__What you need to do__
Every line of the data below should be retyped exactly.

__Data__
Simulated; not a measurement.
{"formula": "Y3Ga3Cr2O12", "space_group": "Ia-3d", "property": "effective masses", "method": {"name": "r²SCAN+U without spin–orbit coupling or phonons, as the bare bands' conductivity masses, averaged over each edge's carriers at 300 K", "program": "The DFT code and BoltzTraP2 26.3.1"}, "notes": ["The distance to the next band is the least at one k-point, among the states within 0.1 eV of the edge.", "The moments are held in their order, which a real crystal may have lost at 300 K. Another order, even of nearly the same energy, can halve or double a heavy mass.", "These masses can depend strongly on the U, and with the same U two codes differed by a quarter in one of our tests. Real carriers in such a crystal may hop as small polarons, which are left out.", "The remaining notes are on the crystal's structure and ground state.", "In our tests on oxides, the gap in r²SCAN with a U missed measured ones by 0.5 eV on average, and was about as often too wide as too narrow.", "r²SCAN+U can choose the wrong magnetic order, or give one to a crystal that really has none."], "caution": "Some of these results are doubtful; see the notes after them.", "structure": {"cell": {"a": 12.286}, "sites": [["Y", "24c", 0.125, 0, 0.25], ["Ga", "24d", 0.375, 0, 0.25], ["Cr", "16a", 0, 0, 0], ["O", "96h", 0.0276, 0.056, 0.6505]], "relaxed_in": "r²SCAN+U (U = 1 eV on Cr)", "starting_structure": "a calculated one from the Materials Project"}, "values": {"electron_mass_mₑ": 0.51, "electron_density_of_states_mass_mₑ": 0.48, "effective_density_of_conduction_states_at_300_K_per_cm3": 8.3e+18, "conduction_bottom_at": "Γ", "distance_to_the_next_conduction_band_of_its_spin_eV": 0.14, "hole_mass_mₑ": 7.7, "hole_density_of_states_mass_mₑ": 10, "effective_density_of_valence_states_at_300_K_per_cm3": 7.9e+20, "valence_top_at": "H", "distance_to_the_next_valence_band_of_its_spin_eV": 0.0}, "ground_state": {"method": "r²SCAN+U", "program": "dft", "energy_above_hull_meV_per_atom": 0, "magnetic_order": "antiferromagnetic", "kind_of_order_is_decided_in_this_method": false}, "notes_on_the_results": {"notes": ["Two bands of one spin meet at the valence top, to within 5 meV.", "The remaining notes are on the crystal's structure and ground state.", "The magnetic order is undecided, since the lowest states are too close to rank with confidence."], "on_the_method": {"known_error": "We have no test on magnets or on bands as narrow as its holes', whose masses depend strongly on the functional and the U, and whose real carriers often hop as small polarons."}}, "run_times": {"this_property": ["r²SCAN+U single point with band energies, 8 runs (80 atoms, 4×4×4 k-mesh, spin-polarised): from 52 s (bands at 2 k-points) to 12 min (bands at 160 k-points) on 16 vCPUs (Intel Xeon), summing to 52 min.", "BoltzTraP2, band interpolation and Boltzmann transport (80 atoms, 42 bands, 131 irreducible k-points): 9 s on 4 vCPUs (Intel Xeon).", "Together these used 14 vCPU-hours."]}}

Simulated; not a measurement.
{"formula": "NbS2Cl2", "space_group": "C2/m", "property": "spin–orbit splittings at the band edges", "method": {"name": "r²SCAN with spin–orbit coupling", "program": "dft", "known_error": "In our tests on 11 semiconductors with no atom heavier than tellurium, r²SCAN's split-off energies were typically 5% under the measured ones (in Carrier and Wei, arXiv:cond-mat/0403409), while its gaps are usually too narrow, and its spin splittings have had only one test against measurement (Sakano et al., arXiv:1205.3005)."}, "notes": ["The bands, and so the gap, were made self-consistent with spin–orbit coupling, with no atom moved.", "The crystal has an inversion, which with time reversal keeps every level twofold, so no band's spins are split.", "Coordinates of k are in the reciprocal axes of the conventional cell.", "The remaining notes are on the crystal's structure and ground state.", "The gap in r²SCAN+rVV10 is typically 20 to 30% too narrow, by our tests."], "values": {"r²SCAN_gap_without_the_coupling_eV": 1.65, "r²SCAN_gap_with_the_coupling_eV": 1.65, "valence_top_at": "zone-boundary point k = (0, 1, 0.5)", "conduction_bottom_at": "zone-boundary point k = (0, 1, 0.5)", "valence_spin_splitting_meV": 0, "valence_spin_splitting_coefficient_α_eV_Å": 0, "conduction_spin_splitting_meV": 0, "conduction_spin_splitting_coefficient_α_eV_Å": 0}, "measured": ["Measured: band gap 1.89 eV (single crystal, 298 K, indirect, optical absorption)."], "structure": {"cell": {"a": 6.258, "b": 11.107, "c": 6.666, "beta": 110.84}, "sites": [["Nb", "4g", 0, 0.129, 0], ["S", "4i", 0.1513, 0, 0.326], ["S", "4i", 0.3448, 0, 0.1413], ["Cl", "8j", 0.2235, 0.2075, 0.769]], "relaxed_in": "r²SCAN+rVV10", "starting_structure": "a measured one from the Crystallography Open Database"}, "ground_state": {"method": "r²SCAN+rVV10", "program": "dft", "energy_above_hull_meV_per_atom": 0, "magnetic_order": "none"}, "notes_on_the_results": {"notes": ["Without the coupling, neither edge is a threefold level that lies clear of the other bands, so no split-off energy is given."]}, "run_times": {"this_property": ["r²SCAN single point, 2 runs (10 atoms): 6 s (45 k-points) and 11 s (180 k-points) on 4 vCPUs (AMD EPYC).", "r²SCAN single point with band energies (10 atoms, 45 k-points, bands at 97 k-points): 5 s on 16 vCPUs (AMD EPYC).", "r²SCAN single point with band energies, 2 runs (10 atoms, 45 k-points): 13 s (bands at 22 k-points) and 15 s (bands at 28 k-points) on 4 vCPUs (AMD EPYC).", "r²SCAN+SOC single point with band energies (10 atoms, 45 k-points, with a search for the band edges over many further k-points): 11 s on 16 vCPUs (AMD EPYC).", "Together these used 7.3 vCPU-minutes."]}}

__Your response__
Simulated; not a measurement.
{"formula": "Y3Ga3Cr2O12", "space_group": "Ia-3d", "property": "effective masses", "method": {"name": "r²SCAN+U without spin–orbit coupling or phonons, as the bare bands' conductivity masses, averaged over each edge's carriers at 300 K", "program": "The DFT code and BoltzTraP2 26.3.1"}, "notes": ["The distance to the next band is the least at one k-point, among the states within 0.1 eV of the edge.", "The moments are held in their order, which a real crystal may have lost at 300 K. Another order, even of nearly the same energy, can halve or double a heavy mass.", "These masses can depend strongly on the U, and with the same U two codes differed by a quarter in one of our tests. Real carriers in such a crystal may hop as small polarons, which are left out.", "The remaining notes are on the crystal's structure and ground state.", "In our tests on oxides, the gap in r²SCAN with a U missed measured ones by 0.5 eV on average, and was about as often too wide as too narrow.", "r²SCAN+U can choose the wrong magnetic order, or give one to a crystal that really has none."], "caution": "Some of these results are doubtful; see the notes after them.", "structure": {"cell": {"a": 12.286}, "sites": [["Y", "24c", 0.125, 0, 0.25], ["Ga", "24d", 0.375, 0, 0.25], ["Cr", "16a", 0, 0, 0], ["O", "96h", 0.0276, 0.056, 0.6505]], "relaxed_in": "r²SCAN+U (U = 1 eV on Cr)", "starting_structure": "a calculated one from the Materials Project"}, "values": {"electron_mass_mₑ": 0.51, "electron_density_of_states_mass_mₑ": 0.48, "effective_density_of_conduction_states_at_300_K_per_cm3": 8.3e+18, "conduction_bottom_at": "Γ", "distance_to_the_next_conduction_band_of_its_spin_eV": 0.14, "hole_mass_mₑ": 7.7, "hole_density_of_states_mass_mₑ": 10, "effective_density_of_valence_states_at_300_K_per_cm3": 7.9e+20, "valence_top_at": "H", "distance_to_the_next_valence_band_of_its_spin_eV": 0.0}, "ground_state": {"method": "r²SCAN+U", "program": "dft", "energy_above_hull_meV_per_atom": 0, "magnetic_order": "antiferromagnetic", "kind_of_order_is_decided_in_this_method": false}, "notes_on_the_results": {"notes": ["Two bands of one spin meet at the valence top, to within 5 meV.", "The remaining notes are on the crystal's structure and ground state.", "The magnetic order is undecided, since the lowest states are too close to rank with confidence."], "on_the_method": {"known_error": "We have no test on magnets or on bands as narrow as its holes', whose masses depend strongly on the functional and the U, and whose real carriers often hop as small polarons."}}, "run_times": {"this_property": ["r²SCAN+U single point with band energies, 8 runs (80 atoms, 4×4×4 k-mesh, spin-polarised): from 52 s (bands at 2 k-points) to 12 min (bands at 160 k-points) on 16 vCPUs (Intel Xeon), summing to 52 min.", "BoltzTraP2, band interpolation and Boltzmann transport (80 atoms, 42 bands, 131 irreducible k-points): 9 s on 4 vCPUs (Intel Xeon).", "Together these used 14 vCPU-hours."]}}

Simulated; not a measurement.
{"formula": "NbS2Cl2", "space_group": "C2/m", "property": "spin–orbit splittings at the band edges", "method": {"name": "r²SCAN with spin–orbit coupling", "program": "dft", "known_error": "In our tests on 11 semiconductors with no atom heavier than tellurium, r²SCAN's split-off energies were typically 5% under the measured ones (in Carrier and Wei, arXiv:cond-mat/0403409), while its gaps are usually too narrow, and its spin splittings have had only one test against measurement (Sakano et al., arXiv:1205.3005)."}, "notes": ["The bands, and so the gap, were made self-consistent with spin–orbit coupling, with no atom moved.", "The crystal has an inversion, which with time reversal keeps every level twofold, so no band's spins are split.", "Coordinates of k are in the reciprocal axes of the conventional cell.", "The remaining notes are on the crystal's structure and ground state.", "The gap in r²SCAN+rVV10 is typically 20 to 30% too narrow, by our tests."], "values": {"r²SCAN_gap_without_the_coupling_eV": 1.65, "r²SCAN_gap_with_the_coupling_eV": 1.65, "valence_top_at": "zone-boundary point k = (0, 1, 0.5)", "conduction_bottom_at": "zone-boundary point k = (0, 1, 0.5)", "valence_spin_splitting_meV": 0, "valence_spin_splitting_coefficient_α_eV_Å": 0, "conduction_spin_splitting_meV": 0, "conduction_spin_splitting_coefficient_α_eV_Å": 0}, "measured": ["Measured: band gap 1.89 eV (single crystal, 298 K, indirect, optical absorption)."], "structure": {"cell": {"a": 6.258, "b": 11.107, "c": 6.666, "beta": 110.84}, "sites": [["Nb", "4g", 0, 0.129, 0], ["S", "4i", 0.1513, 0, 0.326], ["S", "4i", 0.3448, 0, 0.1413], ["Cl", "8j", 0.2235, 0.2075, 0.769]], "relaxed_in": "r²SCAN+rVV10", "starting_structure": "a measured one from the Crystallography Open Database"}, "ground_state": {"method": "r²SCAN+rVV10", "program": "dft", "energy_above_hull_meV_per_atom": 0, "magnetic_order": "none"}, "notes_on_the_results": {"notes": ["Without the coupling, neither edge is a threefold level that lies clear of the other bands, so no split-off energy is given."]}, "run_times": {"this_property": ["r²SCAN single point, 2 runs (10 atoms): 6 s (45 k-points) and 11 s (180 k-points) on 4 vCPUs (AMD EPYC).", "r²SCAN single point with band energies (10 atoms, 45 k-points, bands at 97 k-points): 5 s on 16 vCPUs (AMD EPYC).", "r²SCAN single point with band energies, 2 runs (10 atoms, 45 k-points): 13 s (bands at 22 k-points) and 15 s (bands at 28 k-points) on 4 vCPUs (AMD EPYC).", "r²SCAN+SOC single point with band energies (10 atoms, 45 k-points, with a search for the band edges over many further k-points): 11 s on 16 vCPUs (AMD EPYC).", "Together these used 7.3 vCPU-minutes."]}}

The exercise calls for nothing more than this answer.